◆ **TEXT**:
- Opening Delimiter -
But its way too soon to tell how it will play out.

Oh and release will probably not be very good. Lets be realistic. Its in how they react to issues that matter the most through patches.

That said ed beach did a very good job with civ5 expansions in term of design. I have more reservations about fine balancing but thats alright because we can mod that once we get enough game experience.

I think fine balancing is beyond most developers' abilities. Working inside the game's framework to optimize is pretty different from creating/programming it, it's rare to find developers who can play at anywhere near the quality of a game's elite players, in any game. They usually have the knowledge to be significantly above average and that's about it.
 
I think fine balancing is beyond most developers' abilities. Working inside the game's framework to optimize is pretty different from creating/programming it, it's rare to find developers who can play at anywhere near the quality of a game's elite players, in any game. They usually have the knowledge to be significantly above average and that's about it.

This is a really good point. Programming the game and balancing the game are almost two distinct skill sets.
 
I think fine balancing is beyond most developers' abilities. Working inside the game's framework to optimize is pretty different from creating/programming it, it's rare to find developers who can play at anywhere near the quality of a game's elite players, in any game. They usually have the knowledge to be significantly above average and that's about it.

It's a different training and skill set, at least in this genre. Optimizing code is very different from optimizing a strategy game's underlying production function. They sound like similar activities, but in practice they are not. You don't strictly speaking need training in stuff like linear programming to play Civ at a high level since the problem is too messy to throw math at, but I can say from experience that it DEFINITELY helps in quickly identifying the structure of the problem and the candidate solutions at any given stage of the game.

I doubt that the game will suck. Vanilla CiV, even in its most broken release state (Warrior rushing opponents!) was a lot of fun to play around with. I personally found Beyond Earth rather unfun, but I think that having the established CiV framework laid down and an experienced designer with a track record of making positive changes within the existing framework should yield another fun sandbox to play in regardless of how abusable it is at release. In fact, finding all of the abusable stuff is a large part of the fun.
 
For those of you who don't think the new version will be any good then simply don't buy it and wait a year for a Steam Sale and pick it up cheap with any new DLC's and Expansions already out at the time. Then start playing and see what you think.
- Closing Delimiter -
Please answer these from the forum discussion of the new Civ game, keeping each answer short.
1. What does the text say ed beach did a very good job with in terms of design?
2. Which game did one poster personally find rather unfun?
3. What are those who don't think the new version will be any good told to wait a year for?

◆ **MATERIAL PROVIDED**:
- Opening Delimiter -
"InGa2Zn": 1}, "cell's_gap_eV": {"r²SCAN": 1.07, "HSE06": 2.15, "DD-PBE0": 2.94, "HISS": 3.04, "HSE06, relaxed": 2.22}, "lowest_at_charge_+1": [{"site": "O 101 (Ga2Zn)", "its_metals_in_the_perfect_film_(and_how_many_O_each_has)": "Ga at 1.88 Å (4 O), Zn at 1.94 Å (4 O), Ga at 2.07 Å (5 O)", "hydrogen_is": "a hydroxyl", "hydrogen": [{"nearest_O_Å": 0.989, "next_O_Å": 1.57, "between_those_O_Å": 2.56, "nearest_O's_metals": "Ga at 1.87 Å (4 O), Zn at 1.92 Å (4 O)", "Bader_charge_e": 0.62}], "H's_wavenumbers_cm⁻¹": [3148, 1195, 881], "film's_change": {"furthest_move": "O by 1.29 Å", "move_over_0.5_Å": "3 O, 1 In and 1 Ga", "bonds_broken": "1 In–O and 1 Ga–O", "bonds_made": "1 In–O"}, "atoms_within_3.5_Å_xyz": "H 0.00 0.00 0.00; O -0.39 -0.45 0.79; O 0.75 0.79 -1.14; Ga 0.99 -1.34 1.68; Ga -0.34 2.28 -0.77; Zn -2.11 -1.27 0.57; Ga 0.07 -0.17 -2.57; Zn 2.60 0.53 -0.30; O -1.24 -1.42 -2.15; O 2.63 -1.04 0.91; O -0.01 2.93 0.88; O -2.15 2.11 -1.03; O 0.51 -3.09 1.53", "formation_energy_eV": {"r²SCAN": -1.51, "HSE06": -1.39, "DD-PBE0": -1.05, "HISS": -1.05, "HSE06, relaxed": -1.34}}, {"site": "O 101 (Ga2Zn)", "its_metals_in_the_perfect_film_(and_how_many_O_each_has)": "Ga at 1.88 Å (4 O), Zn at 1.94 Å (4 O), Ga at 2.07 Å (5 O)", "hydrogen_is": "a hydroxyl", "hydrogen": [{"nearest_O_Å": 0.989, "next_O_Å": 1.58, "between_those_O_Å": 2.56, "nearest_O's_metals": "Ga at 1.87 Å (4 O), Zn at 1.92 Å (4 O)", "Bader_charge_e": 0.62}], "H's_wavenumbers_cm⁻¹": [3155, 1191, 884], "film's_change": {"furthest_move": "O by 1.32 Å", "move_over_0.5_Å": "3 O and 1 Ga", "bonds_broken": "1 In–O and 1 Ga–O", "bonds_made": "2 In–O and 1 Zn–O"}, "atoms_within_3.5_Å_xyz": "H 0.00 0.00 0.00; O -0.39 -0.44 0.80; O 0.76 0.77 -1.14; Ga 1.00 -1.33 1.68; Ga -0.31 2.28 -0.81; Zn -2.08 -1.31 0.56; Ga 0.09 -0.19 -2.58; Zn 2.59 0.53 -0.31; O -1.20 -1.44 -2.14; O 2.64 -1.04 0.91; O 0.01 2.92 0.85; O -2.11 2.10 -1.08; O 0.53 -3.08 1.52", "formation_energy_eV": {"r²SCAN": -1.51, "HSE06": -1.37, "DD-PBE0": -1.03, "HISS": -1.03, "HSE06, relaxed": -1.34}}], "lowest_H⁻_at_charge_−1,_from_168_starts": [{"hydrogen_is": "H on metal", "hydrogen": [{"nearest_O_Å": 2.578, "its_metals": "Zn at 1.72 Å (3 O), In at 1.82 Å (4 O)", "Bader_charge_e": -0.44}], "H's_wavenumbers_cm⁻¹": [1667, 759, 545], "film's_change": {"furthest_move": "O by 1.71 Å", "move_over_0.5_Å": "4 O and 2 Zn", "bonds_broken": "1 In–O and 2 Zn–O", "bonds_made": "2 In–O, 1 Ga–O and 1 Zn–O"}, "atoms_within_3.5_Å_xyz": "H 0.00 0.00 0.00; Zn 1.67 0.41 -0.13; In -1.59 0.71 0.54; O 1.62 -0.44 -1.95; In 0.77 -2.27 -1.37; O -0.65 1.09 2.46; O 2.42 -0.43 1.40; O -2.55 0.38 -1.39; O 2.00 2.04 -1.06; O -0.20 -3.10 0.29; O -2.82 -1.11 0.91; Zn 0.67 2.49 2.19; O -0.96 -1.93 -2.66; In 1.02 1.63 -2.93", "formation_energy_eV": {"r²SCAN": 1.09, "HSE06": 0.89, "DD-PBE0": 0.54, "HISS": 0.34, "HSE06, relaxed": 0.85}}, {"hydrogen_is": "H on metal", "hydrogen": [{"nearest_O_Å": 2.353, "its_metals": "In at 1.78 Å (5 O), Ga at 2.16 Å (4 O)", "Bader_charge_e": -0.44}], "H's_wavenumbers_cm⁻¹": [1652, 713, 557], "film's_change": {"furthest_move": "Ga by 0.34 Å"}, "atoms_within_3.5_Å_xyz": "H 0.00 0.00 0.00; In 1.46 0.39 -0.94; Ga -1.34 -0.58 1.59; Zn -0.98 2.13 -0.03; O -1.90 -1.39 0.03; O -1.36 1.27 1.74; O 0.89 2.48 -0.35; O 0.29 -1.30 2.38; O 2.70 -0.80 0.43; O 1.26 -1.59 -2.01; O -1.86 1.41 -1.73; In -0.66 -2.46 -1.74; O 0.84 1.17 -2.84; In 2.20 -0.40 2.39; O 1.64 1.69 2.50; Zn 2.37 -2.44 -0.56", "formation_energy_eV": {"r²SCAN": 1.24, "HSE06": 1.09, "DD-PBE0": 0.74, "HISS": 0.68, "HSE06, relaxed": 1.06}}], "level_(+1/−1)_with_H⁻_alone_at_−1,_from_the_conduction_edge_eV": {"r²SCAN": 1.3, "HSE06": 1.14, "DD-PBE0": 0.79, "HISS": 0.7, "HSE06, relaxed": 1.1}, "methods_agree_on_its_sign": true, "lowest_hydroxyls_beside_two_trapped_electrons_at_charge_−1,_from_405_starts": [{"hydrogen_is": "a hydroxyl", "hydrogen": [{"nearest_O_Å": 1.003, "next_O_Å": 1.58, "between_those_O_Å": 2.55, "nearest_O's_metals": "In at 2.13 Å (6 O), In at 2.14 Å (5 O), Zn at 2.36 Å (5 O)", "Bader_charge_e": 0.63}], "trapped_electrons": {"of_the_highest_filled_level": "In with 3 O has 36% (and gains 0.94 e), Zn with 5 O has 5% (and gains 0.05 e)", "closest_of_those_metals": "In–Zn at 3.22 Å, against 3.64 in the perfect film"}, "H's_wavenumbers_cm⁻¹": [2950, 1168, 852], "film's_change": {"furthest_move": "O by 1.59 Å", "move_over_0.5_Å": "4 O and 1 In", "bonds_broken": "4 In–O, 1 Ga–O and 1 Zn–O", "bonds_made": "3 In–O"}, "atoms_within_3.5_Å_xyz": "H 0.00 0.00 0.00; O 0.81 -0.14 -0.57; O -1.49 -0.09 0.55; In 0.01 -1.73 -1.76; Ga -1.47 0.69 2.21; In 2.30 1.38 -0.69; Zn 2.72 -1.39 0.04; O -1.28 2.43 -1.33; Zn -0.42 3.17 0.37; O -0.95 -0.29 -3.06; In -2.94 1.35 -0.55; O -1.50 -2.77 -0.92; Zn -0.43 1.55 -2.92; O -0.87 2.44 2.10; In 0.56 -2.50 2.15; O 3.21 0.29 0.90; In -2.74 -1.89 0.50; O 0.81 0.58 3.26", "formation_energy_eV": {"r²SCAN": 0.46, "HSE06": 0.09, "DD-PBE0": -0.25, "HISS": -0.3, "HSE06, relaxed": 0.06}, "notes": ["Here, in r²SCAN, the highest filled level lies over the conduction edge or within 0.3 eV of it, so in a larger cell the band may take its electrons.", "The film doesn't go back once this form is undone, but in r²SCAN stays 1.29 eV over where it began, which could hide a gain of its own."]}, {"hydrogen_is": "a hydroxyl", "hydrogen": [{"nearest_O_Å": 1.044, "next_O_Å": 1.43, "between_those_O_Å": 2.46, "nearest_O's_metals": "Zn at 1.99 Å (4 O), In at 2.17 Å (4 O), In at 2.20 Å (6 O)", "Bader_charge_e": 0.62}], "trapped_electrons": {"of_the_highest_filled_level": "In with 4 O has 22% (and gains 0.66 e), In with 5 O has 14% (and gains 0.38 e)", "closest_of_those_metals": "In–In at 2.90 Å, against 3.44 in the perfect film"}, "H's_wavenumbers_cm⁻¹": [2252, 1251, 1204], "film's_change": {"furthest_move": "O by 3.70 Å", "move_over_0.5_Å": "7 O", "bonds_broken": "5 In–O and 4 Zn–O", "bonds_made": "2 In–O, 2 Ga–O and 5 Zn–O"}, "atoms_within_3.5_Å_xyz": "H 0.00 0.00 0.00; O -0.47 -0.88 0.28; O 0.52 1.31 -0.25; Zn -1.72 0.21 1.39; Zn 2.03 0.48 -1.23; In -1.65 -1.33 -1.49; Ga 1.27 1.84 1.41; In 0.96 -2.56 0.32; O 0.35 0.86 2.65; O 2.52 -1.31 -0.44; O -2.85 0.50 -0.45; Zn 0.05 2.51 -1.72; O 0.08 -2.70 -1.64; O 1.10 1.21 -2.84; O -1.93 2.05 1.93; O 2.99 1.24 1.09", "formation_energy_eV": {"r²SCAN": 0.71, "HSE06": 0.54, "DD-PBE0": 0.22, "HISS": 0.38, "HSE06, relaxed": 0.47}, "notes": ["Here, in r²SCAN, the highest filled level lies over the conduction edge or within 0.3 eV of it, so in a larger cell the band may take its electrons.", "The film doesn't go back once this form is undone, but in r²SCAN stays 1.67 eV over where it began, which could hide a gain of its own."]}, {"hydrogen_is": "a hydroxyl", "hydrogen": [{"nearest_O_Å": 1.051, "next_O_Å": 1.45, "between_those_O_Å": 2.5, "nearest_O's_metals": "Ga at 1.82 Å (4 O), In at 2.16 Å (6 O)", "Bader_charge_e": 0.64}], "trapped_electrons": {"of_the_highest_filled_level": "Ga with 3 O has 20% (and gains 0.67 e), In with 5 O has 14% (and gains 0.38 e)", "closest_of_those_metals": "Ga–In at 2.71 Å, against 4.39 in the perfect film"}, "H's_wavenumbers_cm⁻¹": [2090, 1300, 1090], "film's_change": {"furthest_move": "Ga by 1.34 Å", "move_over_0.5_Å": "1 Ga", "bonds_broken": "1 Ga–O"}, "atoms_within_3.5_Å_xyz": "H 0.00 0.00 0.00; O 0.50 -0.91 -0.16; O -0.73 1.20 0.38; Ga -0.45 -2.36 -0.71; O 2.07 1.01 1.12; In 2.46 -1.05 0.74; In 0.30 1.68 2.24; In -2.47 0.44 1.37; In -0.66 2.53 -1.32; Zn -0.33 -1.90 2.25; O -0.99 -0.07 2.82; O -1.14 1.11 -2.73; O 1.51 1.76 -2.27; O -1.14 -3.01 0.87; O -1.94 -2.10 -1.73", "formation_energy_eV": {"r²SCAN": 0.83, "HSE06": 0.65, "DD-PBE0": 0.33, "HISS": 0.42, "HSE06, relaxed": 0.6}, "notes": ["Here, in r²SCAN, the highest filled level lies over the conduction edge or within 0.3 eV of it, so in a larger cell the band may take its electrons."]}], "that_level_with_the_lower_of_H⁻_and_a_hydroxyl_beside_two_trapped_electrons_eV": {"r²SCAN": 0.98, "HSE06": 0.74, "DD-PBE0": 0.4, "HISS": 0.37, "HSE06, relaxed": 0.7}, "methods_agree_on_that_one's_sign": true, "note_on_it": "In r²SCAN it rests on a shallow trap, whose electrons the band may take in a larger cell.", "notes": ["The defect was undone at 39 minima of charge +1, and the film gained under 0.05 eV at each."], "run_times": ["rough r²SCAN relaxations of a search, in our DFT code, 55 runs (168 to 169 atoms): 65 to 560 s each on 8 vCPUs (AMD EPYC).", "r²SCAN single points at the search's sites, with the search for lower states, in our DFT code, 4 runs (169 atoms): 94 to 111 s each on one H200.", "rough r²SCAN relaxations of a search, in our DFT code, 19 runs (169 atoms): 30 to 64 s each on one H200.", "rough r²SCAN relaxations of a search, in our DFT code, 2 runs (169 atoms): 38 to 41 s each on one H100.", "r²SCAN relaxation and single point, in our DFT code, 2 runs (169 atoms): 16 to 18 s each on one H100.", "single points in HSE06, DD-PBE0, HISS, with the search for lower states, in our DFT code, 17 runs (168 to 169 atoms): 38 to 62 s each on one H200.", "HSE06 relaxation and single point, in our DFT code, 4 runs (169 atoms): 26 to 39 s each on one H100.", "r²SCAN relaxation and single point, in our DFT code, 7 runs (169 atoms): 13 to 27 s each on one H200.", "HSE06 relaxation and single point, in our DFT code, 9 runs (168 to 169 atoms): 21 to 29 s each on one H200.", "r²SCAN relaxation and single point, in our DFT code, 6 runs (168 to 169 atoms): 164 to 885 s each on 8 vCPUs (AMD EPYC, Intel Xeon).", "single points in r²SCAN, HSE06, DD-PBE0, HISS, with the search for lower states, in our DFT code (168 atoms): 129 s on one H200.", "single points in HSE06, with the search for lower states, in our DFT code (168 atoms): 40 s on one H200.", "the whole cell's rough r²SCAN force constants, by finite differences, in our DFT code, 15 runs (169 atoms): 120 to 188 s each on one H200.", "single points in HSE06, DD-PBE0, HISS, with the search for lower states, in our DFT code, 4 runs (169 atoms): 47 to 57 s each on one H100.", "r²SCAN saddle search and single point, in our DFT code, 8 runs (169 atoms): 14 to 23 s each on one H200.", "HSE06 saddle search and single point, in our DFT code, 7 runs (169 atoms): 30 to 76 s each on one H200.", "HSE06 saddle search and single point, in our DFT code (169 atoms): 36 s on one H100.", "the molecule H₂ in each method, in our DFT code (2 atoms): 46 s on one H200.", "r²SCAN force constants by finite differences, in our DFT code, 8 runs (169 atoms): 11 to 28 s each on one H200.", "r²SCAN force constants by finite differences, in our DFT code (169 atoms): 14 s on one H100.", "rough r²SCAN relaxations of a search, in our DFT code, 107 runs (168 to 169 atoms): 105 to 2,134 s each on 4 vCPUs (AMD EPYC, Intel Xeon).", "r²SCAN force constants by finite differences, in our DFT code, 3 runs (169 atoms): 298 to 965 s each on 8 vCPUs (AMD EPYC, Intel Xeon)."]}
- Closing Delimiter -
◆ **ANSWER TO THIS PROBLEM**:
1. The civ5 expansions.
2. Beyond Earth.
3. A Steam Sale.